Find the standard deviation of the bytes for the final date using a time period of 30.
Return two values in the result (mean - kstddev) and (mean + kstddev) [Assume k = 3]
I am using Apache Spark 1.3.0. The actual dataset is wider, and it has to run on a billion rows finally.
Here is the data structure for the dataset.
package com.testing
case class DeviceAggregates (
device_id: Integer,
bytes: Long,
eventdate: Integer
) extends Ordered[DailyDeviceAggregates] {
def compare(that: DailyDeviceAggregates): Int = {
eventdate - that.eventdate
}
}
object DeviceAggregates {
def parseLogLine(logline: String): DailyDeviceAggregates = {
val c = logline.split(",")
DailyDeviceAggregates(c(0).toInt, c(1).toLong, c(2).toInt)
}
}
The DeviceAnalyzer class looks like this:
package com.testing
import com.testing.DeviceAggregates
import org.apache.spark.{SparkContext, SparkConf}
import scala.util.Sorting
object DeviceAnalyzer {
def main(args: Array[String]) {
val sparkConf = new SparkConf().setAppName("Device Statistics Analyzer")

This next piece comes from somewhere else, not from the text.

DFT results

Calculations on monoclinic LaAgZn11 in C2/m with r2SCAN yield an interband ε2 (3 eV) of 11 and an interband ε2 (5 eV) of 5.0. With r2SCAN + SOC, we obtain for tetragonal MgCdSi2As4 in I-4 a valence split off energy of 0.29 eV, a valence spin splitting of 5 meV, a valence spin splitting coefficient α of 0.21 eV Å and a conduction spin splitting of 0.00 meV. Calculations on Sr2Cu7 in R-3m with r2SCAN yield a resistivity times mean free path along worst axis of 23.3 ×10⁻¹⁶ Ω m². With r2SCAN, we obtain for monoclinic AgPdSe4 in P2/c a mean Bader charge (Ag) of 0.38 e, a mean Bader charge (Pd) of 0.22 e and a mean Bader charge (Se) of -0.15 e. With r2SCAN+rVV10, we obtain for monoclinic C10H8O6Pb in C2/c a field gradient Vzz (Pb) of -34.3 ×10²¹ V/m² and a field gradient's asymmetry (Pb) of 0.61. With r2SCAN, we obtain for Sr6Pd5 in Immm a states at the Fermi level per eV per atom of its element (Sr 4d) of 0.32 and a states at the Fermi level per eV per atom of its element (Pd 4d) of 0.080. With r2SCAN+rVV10, we obtain for monoclinic Cs2Ag2SeS in P21/m an electrons per atom (filled shells, S 3p) of 5.1 and a band centre from the valence band top (filled shells, S 3p) of -1.60 eV. With r2SCAN, we obtain for VFeRhIr in I-4m2 a plasma frequency of 4.72 eV, a rms Fermi velocity of 3.97 ×10⁵ m/s, a resistivity times mean free path of 9.18 ×10⁻¹⁶ Ω m², a lowest plasma frequency of 4.63 eV, a highest plasma frequency of 4.89 eV and a resistivity times mean free path along best axis of 8.62 ×10⁻¹⁶ Ω m². With r2SCAN, we obtain for orthorhombic Bi3IrO7 in Cmcm a mean Bader basin volume (Bi) of 17.1 Å³, a mean Bader basin volume (Ir) of 12.2 Å³ and a mean Bader basin volume (O) of 12.9 Å³. Calculations on orthorhombic Sc2ZrN3 in Immm with r2SCAN yield a states at the Fermi level of 0.19 per eV per atom. Calculations on rhombohedral KTl2InCl6 in R-3 with r2SCAN+rVV10 yield a mean electron mass of 2.60 electron masses. Calculations on orthorhombic Nb3AlC in Cmcm with r2SCAN yield an electrons per atom (filled shells, Nb 4d) of 4.1, a band centre from the Fermi level (filled shells, Nb 4d) of -2.55 eV, an electrons per atom (filled shells, Al 3p) of 2.2, a band centre from the Fermi level (filled shells, Al 3p) of -2.58 eV, an electrons per atom (filled shells, C 2p) of 3.2 and a band centre from the Fermi level (filled shells, C 2p) of -4.26 eV.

val sc = new SparkContext(sparkConf)
val logFile = args(0)
val deviceAggregateLogs = sc.textFile(logFile).map(DeviceAggregates.parseLogLine).cache()
val deviceIdsMap = deviceAggregateLogs.groupBy(_.device_id)
deviceIdsMap.foreach(
// I am stuck here !!
})
sc.stop()
}
}
But I am stuck with the actual implementation of this algorithm beyond this point.